As I previously said acceptance rarely comes in the initial generation. These things take time in order to work themselves out in the minds of the public, and sometimes, it never fully dissipates. Again, as previously said, there was not immediate acceptance of Jackie Robinson or his peers who came later, and to this day, there are still people who insist it is not fair for white athletes to compete against black ones.
I'm not sure where we draw the line on co-mingling male and female athletes - is it with contact sports? What about golf, tennis, weightlifting? Are chess and racing cars considered sports?
Again, this is problematic. If you are equating a transwoman as a male athlete playing against female athletes, we're already not participating in the same conversation.
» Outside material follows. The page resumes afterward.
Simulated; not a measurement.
{"material": "I4/mmm NbGa₃(001) on Cmc2₁ Sr₂Nb₂O₇(010)", "family": "metals on semiconductors and insulators", "design": {"substrate": "Sr2Nb2O7", "film": "NbGa3", "fit": 1}, "method": "One abrupt interface between two stoichiometric slabs in vacuum, at 0 K, with the film strained to the substrate. Indices are on the axes of each space group's standard setting. Each crystal was relaxed beforehand in r²SCAN+rVV10 in VASP. The learned potential PET-MAD ranked its faces and endings, and with D3 chose the arrangement, and but for magnetic metals and some other magnets set the film's thinning and inner displacements and each slab's far face, which DFT holds as they are. r²SCAN+rVV10 in our DFT code (PAW, 480 eV, dipole correction) relaxed up to 6 Å on each side of the interface, and the same atoms of each slab alone, for up to three pairs of endings. The values are those of the pair with the highest work of separation less the cost of its two cuts, which is the potential's less what the bare slabs gain in DFT. Band edges are those of the unstrained bulk crystals in HSE06, plus any spin–orbit shift from r²SCAN in VASP, lined up by the atoms' potentials in each slab's middle, and followed to the interface along any field there.", "check_against_measurements": {"summary": "The barriers were compared with published measurements on 249 pairs, whatever face was measured and with a pair's two barriers related by its measured gap, and were 0.45 eV off for electrons and 0.53 for holes (root mean square), with the largest misses on wide gaps. Their differences between two substrates under one metal beat predicting none, though for electrons only narrowly without the gaps of over 5 eV, but those between two metals on one substrate didn't: they were 0.44 eV off against 0.38, though 70% of those measured at 0.2 eV or more had the right sign. The works were compared with those of 62 pairs, mostly from liquid drops on ceramics or glass and then raised by 28% (the median by which the solid metals' calculated surface energies exceed their liquids' measured surface tensions), and were 0.76 J/m² too high on average, most of all on nitrides, SiC and diamond, and their differences were worse than predicting none (1.04 against 0.54 J/m²). The dipole is unchecked. Where two metals' barriers were calculated to differ by 0.65 eV or more, the measured difference was typically a third of that, so a ranking of metals is the calculation's, and may not hold in real contacts. The 25 electron barriers that were calculated at 0.6 eV or less, with 1.5 eV or more for holes, were 0.5 eV too low on average. About a fifth of the library was added after this comparison: most of its magnets, ordered alloys and semimetals, every crystal of over 24 atoms, and those with Pr, Nd or a noble gas. Eleven electron barriers with those metals, seven of them Cr's, were then 0.77 eV off, or 0.43 without Cr on BN, which was 2.2 eV too low. Three more were stopped unfinished.", "properties": {"electron barrier": {"bar": "missed, with an error in a change of substrate of 0.63 eV, against a bar of 0.40 and 1.31 for predicting no change", "least_change_taken_as_resolved": "0.65 eV"}, "hole barrier": {"bar": "missed, with an error in a change of substrate of 0.80 eV, against a bar of 0.40 and 1.71 for predicting no change", "least_change_taken_as_resolved": "0.8 eV"}}, "failed": {"a barrier's change between two metals on one substrate": "an error of 0.44 eV, against a bar of 0.40 and 0.38 for predicting no change", "work of separation": "an error in a change of 1.04 J/m², against a bar of 0.45 and 0.54 for predicting no change"}}, "known_limit": "Against measurements of liquid metals on crystals with a gap, this method's works of separation did worse than predicting no change. They are those of ideal, clean faces, and can be many times the measured ones, above all on diamond, SiC and nitrides. Our DFT code often warns that a k-mesh, which is shifted off Γ, lacks the crystal's symmetry. For 107 bulk crystals with that warning, the HSE06 gaps were within 0.1 eV of VASP's. Its effect on the slabs is untested.", "warnings": ["Nothing tests how far the two crystals would react in time, or whether this interface could be grown. Other faces, endings or oxygen contents can give very different values."], "caution": "Some of these results are doubtful; see the notes after them.", "substrate": {"formula": "Sr2Nb2O7", "space_group": "Cmc2_1", "lattice_lengths_A": [3.961, 26.652, 5.713], "face": "(010)", "cells_in_the_ending": 1, "outer_planes_before_relaxing": "SrO, O at 0.4 Å, Nb at 1.4 Å, O at 1.7 Å", "on_the_relaxed_bare_face": "each element's outermost atom lies at a depth of 0.0 Å for O, 0.7 Å for Sr and 1.3 Å for Nb", "hse06_gap_eV": 4.05, "r2scan_rvv10_gap_without_spin_orbit_coupling_eV": 3.18, "spin_orbit_coupling_included": true, "bare_ionisation_energy_eV": 7.7, "bare_electron_affinity_eV": 3.65}, "film": {"formula": "NbGa3", "space_group": "I4/mmm", "lattice_lengths_A": [3.779, 3.779, 8.69], "face": "(001)", "cells_in_the_ending": 1, "outer_planes_before_relaxing": "NbGa, Ga₂ at 2.2 Å", "on_the_relaxed_bare_face": "each element's outermost atom lies at a depth of 0.0 Å for Ga and 0.4 Å for Nb", "note": "The lattice lengths are the unstrained crystal's, and the bare levels the strained film's.", "bare_work_function_eV": 4.38}, "fit": "3 cells of NbGa₃(001) on 2 of Sr₂Nb₂O₇(010), with [100] along [100], in 45.3 Å² and 124 atoms; the film is strained by +4.8% and +0.8% in the plane and −1.2% along its normal", "values": {"electron_barrier_eV": 0.03, "hole_barrier_eV": 4.03, "work_of_separation_J_per_m2": 0.93, "shortest_distance_across_A": 2.13, "interface_dipole_eV": 0.71}, "standard_errors": {"electron_barrier_eV": 0.2, "hole_barrier_eV": 0.2, "interface_dipole_eV": 0.2}, "definitions": {"electron_barrier_eV": "The substrate's conduction edge less the Fermi level.", "hole_barrier_eV": "The Fermi level less the substrate's valence edge.", "work_of_separation_J_per_m2": "The energy to part the interface into two relaxed slabs, with the film still strained.", "shortest_distance_across_A": "The shortest distance between an atom of the substrate and one of the film.", "interface_dipole_eV": "How far joining raises the film's levels against the substrate's, from where a common vacuum level puts them.", "standard_errors": "Rough allowances for tied endings, a field in a slab, charge in r²SCAN's bands or a semimetal's gap on the k-mesh. They aren't statistical, and leave out the method's own error."}, "search": ["the learned potential PET-MAD, with D3's dispersion, relaxed 32 placings of 2 pairs of endings, and has a work of separation of 1.41 J/m² for this one", "Sr₂Nb₂O₇ ends, before relaxing and in one cell of its face, in SrO, O at 0.4 Å, Nb at 1.4 Å, O at 1.7 Å", "NbGa₃ ends, before relaxing and in one cell of its face, in NbGa, Ga₂ at 2.2 Å"], "other_endings": ["in the same DFT with NbGa₃ ending in Ga₂, NbGa at 2.2 Å, which ranks 0.42 J/m² behind: electron barrier 0.14 eV, hole barrier 3.91 eV, dipole +0.95 eV and work of separation 0.52 J/m², with a bare work function of 4.73 eV for NbGa₃ and Ga–O nearest across (its joined cell's furthest atom, of Sr, moved 0.46 Å; less sure, for charge in r²SCAN's own bands)"], "bonding": "shortest distance across 2.13 Å (Nb–O, the film's atom first); contacts within 1.17 times their covalent radii and 0.7 Å of both atoms' shortest: Nb–O 8.8 per nm² at 2.13–2.34 Å, Ga–Sr 4.4 per nm² at 3.03–3.70 Å", "structure": {"cell_A": [[3.961, 0.0, 0.0], [0.0, 11.426, 0.0], [0.0, 0.0, 51.2]], "symbols": "O Sr O Nb O O O Nb Sr O O O O Sr Nb O O O Nb O Sr O O Sr O Nb O O O Nb Sr O O O O Sr Nb O O O Nb O Sr O O Sr O Nb O O O Nb Sr O O O O Sr Nb O O O Nb O Sr O O Sr O Nb O O O Nb Sr O O O O Sr Nb O O O Nb O Sr O Ga Ga Nb Ga Ga Ga Nb Ga Ga Ga Nb Ga Ga Ga Nb Ga Ga Ga Nb Ga Ga Ga Nb Ga Ga Ga Nb Ga Ga Ga Nb Ga Ga Ga Nb Ga", "substrate_atoms": 88, "positions_from_the_learned_potential_A": [[0.0, 1.04, 6.88], [1.98, 2.41, 7.57], [0.0, 3.89, 7.26], [0.0, 5.46, 8.15], [1.98, 11.38, 8.53], [0.0, 1.75, 9.56], [0.0, 4.61, 10.11], [0.01, 2.88, 11.02], [1.99, 0.02, 11.17], [1.98, 2.99, 11.25], [0.0, 1.42, 12.36], [0.0, 4.28, 12.77], [1.98, 0.14, 13.87], [1.98, 2.87, 13.94], [0.0, 0.01, 14.12], [0.0, 1.74, 15.04], [0.0, 4.56, 15.54], [1.98, 2.88, 16.59], [0.0, 2.69, 16.89], [0.0, 1.18, 17.91], [1.98, 5.35, 18.06], [3.96, 3.9, 18.31], [1.98, 1.04, 20.15], [0.0, 2.5, 20.39], [1.98, 4.04, 20.55], [1.98, 5.55, 21.56], [0.0, 0.03, 21.86], [1.98, 1.7, 22.92], [1.98, 4.6, 23.42], [1.98, 2.86, 24.34], [3.96, 0.02, 24.51], [0.0, 3.0, 24.59], [1.98, 1.42, 25.68], [1.98, 4.28, 26.1], [3.96, 0.17, 27.26], [0.0, 2.99, 27.27], [1.98, 0.11, 27.29], [1.98, 1.75, 28.43], [1.98, 4.59, 28.87], [0.0, 2.9, 29.93], [1.98, 2.85, 30.18], [1.98, 1.3, 31.24], [0.0, 5.67, 30.65], [1.98, 4.21, 31.51], [0.0, 6.76, 6.88], [1.98, 8.12, 7.57], [0.0, 9.6, 7.26], [0.0, 11.17, 8.15], [1.98, 5.67, 8.53], [0.0, 7.46, 9.56], [0.0, 10.32, 10.11], [0.01, 8.59, 11.02], [1.99, 5.73, 11.17], [1.98, 8.71, 11.25], [0.0, 7.14, 12.36], [0.0, 9.99, 12.77], [1.98, 5.86, 13.87], [1.98, 8.59, 13.94], [0.0, 5.72, 14.12], [0.0, 7.45, 15.04], [0.0, 10.27, 15.54], [1.98, 8.6, 16.59], [0.0, 8.4, 16.89], [0.0, 6.89, 17.91], [1.98, 11.07, 18.06], [3.96, 9.61, 18.31], [1.98, 6.76, 20.15], [0.0, 8.21, 20.39], [1.98, 9.75, 20.55], [1.98, 11.26, 21.56], [0.0, 5.74, 21.86], [1.98, 7.41, 22.92], [1.98, 10.31, 23.42], [1.98, 8.58, 24.34], [3.96, 5.73, 24.51], [0.0, 8.71, 24.59], [1.98, 7.14, 25.68], [1.98, 9.99, 26.1], [3.96, 5.88, 27.26], [3.96, 8.64, 27.29], [1.98, 5.81, 27.38], [1.98, 7.46, 28.52], [1.98, 10.32, 28.81], [3.96, 8.78, 29.94], [1.98, 8.74, 30.21], [1.98, 7.22, 31.37], [0.0, 0.03, 30.25], [1.98, 10.14, 31.48], [3.94, 3.85, 44.32], [1.96, 5.76, 44.19], [1.97, 3.84, 42.0], [3.95, 5.75, 42.1], [1.97, 5.75, 39.91], [3.95, 3.85, 39.91], [3.95, 5.76, 37.8], [1.97, 3.83, 37.82], [3.96, 3.8, 35.68], [1.98, 5.75, 35.73], [1.98, 7.5, 33.53], [3.96, 5.73, 33.78], [3.94, 0.04, 44.32], [1.96, 1.95, 44.19], [1.97, 0.04, 42.0], [3.95, 1.94, 42.1], [1.97, 1.94, 39.91], [3.95, 0.04, 39.91], [3.95, 1.91, 37.74], [1.97, 0.03, 37.71], [3.96, 0.05, 35.47], [1.97, 1.95, 35.59], [1.98, 3.93, 33.6], [0.0, 1.99, 33.42], [3.94, 7.66, 44.32], [1.96, 9.56, 44.19], [1.97, 7.65, 42.0], [3.95, 9.56, 42.1], [1.97, 9.56, 39.91], [3.95, 7.66, 39.91], [3.95, 9.58, 37.7], [1.97, 7.68, 37.81], [3.96, 7.68, 35.64], [1.98, 9.54, 35.52], [1.98, 0.07, 33.22], [0.0, 9.51, 33.42]], "relaxed_positions_A": [[0.0, 1.04, 6.88], [1.98, 2.41, 7.57], [0.0, 3.89, 7.26], [0.0, 5.46, 8.15], [1.98, 11.38, 8.53], [0.0, 1.75, 9.56], [0.0, 4.61, 10.11], [0.01, 2.88, 11.02], [1.99, 0.02, 11.17], [1.98, 2.99, 11.25], [0.0, 1.42, 12.36], [0.0, 4.28, 12.77], [1.98, 0.14, 13.87], [1.98, 2.87, 13.94], [0.0, 0.01, 14.12], [0.0, 1.74, 15.04], [0.0, 4.56, 15.54], [1.98, 2.88, 16.59], [0.0, 2.69, 16.89], [0.0, 1.18, 17.91], [1.98, 5.35, 18.06], [3.96, 3.9, 18.31], [1.98, 1.04, 20.15], [0.0, 2.5, 20.39], [1.98, 4.04, 20.55], [1.98, 5.55, 21.56], [0.0, 0.03, 21.86], [1.98, 1.7, 22.92], [1.98, 4.6, 23.42], [1.98, 2.86, 24.34], [3.96, 0.02, 24.51], [0.0, 3.0, 24.59], [1.98, 1.42, 25.68], [1.98, 4.28, 26.1], [3.96, 0.14, 27.27], [-0.0, 2.97, 27.27], [1.98, 0.11, 27.3], [1.98, 1.75, 28.4], [1.98, 4.61, 28.89], [-0.0, 2.87, 29.9], [1.98, 2.85, 30.19], [1.98, 1.27, 31.22], [-0.0, 5.67, 30.65], [1.98, 4.13, 31.55], [0.0, 6.76, 6.88], [1.98, 8.12, 7.57], [0.0, 9.6, 7.26], [0.0, 11.17, 8.15], [1.98, 5.67, 8.53], [0.0, 7.46, 9.56], [0.0, 10.32, 10.11], [0.01, 8.59, 11.02], [1.99, 5.73, 11.17], [1.98, 8.71, 11.25], [0.0, 7.14, 12.36], [0.0, 9.99, 12.77], [1.98, 5.86, 13.87], [1.98, 8.59, 13.94], [0.0, 5.72, 14.12], [0.0, 7.45, 15.04], [0.0, 10.27, 15.54], [1.98, 8.6, 16.59], [0.0, 8.4, 16.89], [0.0, 6.89, 17.91], [1.98, 11.07, 18.06], [3.96, 9.61, 18.31], [1.98, 6.76, 20.15], [0.0, 8.21, 20.39], [1.98, 9.75, 20.55], [1.98, 11.26, 21.56], [0.0, 5.74, 21.86], [1.98, 7.41, 22.92], [1.98, 10.31, 23.42], [1.98, 8.58, 24.34], [3.96, 5.73, 24.51], [0.0, 8.71, 24.59], [1.98, 7.14, 25.68], [1.98, 9.99, 26.1], [3.96, 5.85, 27.27], [3.96, 8.66, 27.29], [1.98, 5.81, 27.37], [1.98, 7.46, 28.47], [1.98, 10.31, 28.83], [3.96, 8.7, 29.93], [1.98, 8.72, 30.21], [1.98, 7.24, 31.4], [-0.0, 0.01, 30.28], [1.98, 10.11, 31.49], [3.95, 3.84, 44.41], [1.97, 5.75, 44.28], [1.98, 3.84, 42.09], [3.96, 5.74, 42.19], [1.98, 5.74, 40.0], [3.96, 3.84, 40.0], [3.96, 5.75, 37.88], [1.98, 3.82, 37.85], [3.96, 3.82, 35.71], [1.98, 5.74, 35.78], [1.98, 7.52, 33.55], [3.96, 5.73, 33.68], [3.95, 0.04, 44.41], [1.97, 1.94, 44.28], [1.98, 0.03, 42.09], [3.96, 1.93, 42.19], [1.98, 1.93, 40.0], [3.96, 0.03, 40.0], [3.96, 1.9, 37.82], [1.98, 0.03, 37.78], [3.96, 0.06, 35.52], [1.98, 1.96, 35.64], [1.98, 3.92, 33.66], [-0.0, 1.98, 33.41], [3.95, 7.65, 44.41], [1.97, 9.56, 44.28], [1.98, 7.65, 42.09], [3.96, 9.55, 42.19], [1.98, 9.55, 40.0], [3.96, 7.65, 40.0], [3.96, 9.58, 37.78], [1.98, 7.67, 37.85], [3.96, 7.63, 35.67], [1.98, 9.53, 35.6], [1.98, 0.08, 33.23], [-0.0, 9.53, 33.49]], "largest_force_eV_per_A": 0.049}, "notes_on_the_results": {"warnings": ["The Fermi level has reached r²SCAN's own conduction band, whose carriers hold it back, so the barriers are less sure. The edges are read just behind the relaxed atoms."]}, "run_times": ["structure search with the learned potential PET-MAD and D3 (124 atoms): 214 s on 16 vCPUs (AMD EPYC).", "r²SCAN+rVV10 potentials and edges of a bulk crystal in our DFT code (22 atoms): 8 s on 16 vCPUs (AMD EPYC).", "HSE06 band edges of a bulk crystal in our DFT code (22 atoms): 18 s on 60 vCPUs (AMD EPYC).", "r²SCAN+rVV10 relaxation of a slab in our DFT code, 5 runs (36 to 124 atoms): 51 to 888 s each on 16 vCPUs (AMD EPYC, Intel Xeon).", "r²SCAN+rVV10 single point of a slab in our DFT code, 2 runs (124 atoms): 324 to 326 s each on 60 vCPUs (Intel Xeon).", "r²SCAN+rVV10 single point of a slab in our DFT code, 3 runs (36 to 88 atoms): 84 to 118 s each on 16 vCPUs (AMD EPYC, Intel Xeon)."]}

This is a "new" world that isn't entirely clear. One could argue we need inclusion to study the impact, but what happens if/when a cis woman boxer is killed in the ring or paralyzed from an open-ice hit? Does it make sense to under-correct before we over-corect?
Worst-case scenario is always brought up here. I'm not sure why this is. Everyone wants to talk about Fallon Fox broke the orbital bone of an opponent while overlooking that plenty of cis-women break the bones of other cis-women. Somehow, it is significant that a transwoman did it, but in a contact sport, that kind of injury is inevitable. It's going to happen. It would be statistically more interesting if it never happened, but that's not the case at all. And when a cis-woman does it, it almost goes without notice. For example, Miesha Tate had an orbital bone break in a match against Sara McCann, and this is practically never mentioned.
Stories become sensationalized, overblown, and suddenly something that is a statistical probability is treated as something that never happens and OMG how could this have been allowed to happen?
I don't know how to say this any clearer. Competition isn't fair. We try to make it reasonably fair. That's why we have divisions. People have advantages, and they always will. The question isn't whether someone with an advantage should be immediately considered non-eligible, but if that advantage is sufficient to unbalance things.
The majority of people who rage against Natalie or Chloe or whomever don't care for nuance. And honestly - let's postulate that when sufficient evidence is gathered it is determined their ability is within the spectrum of other women, this won't satisfy the people who don't want Natalie or Chloe competing. Because it honestly isn't about fairness to them. It's about the ick factor.
And that perception, that suspicion, isn't going to go away any more than we can make flat-earthers accept that an image of earth taken from space is real.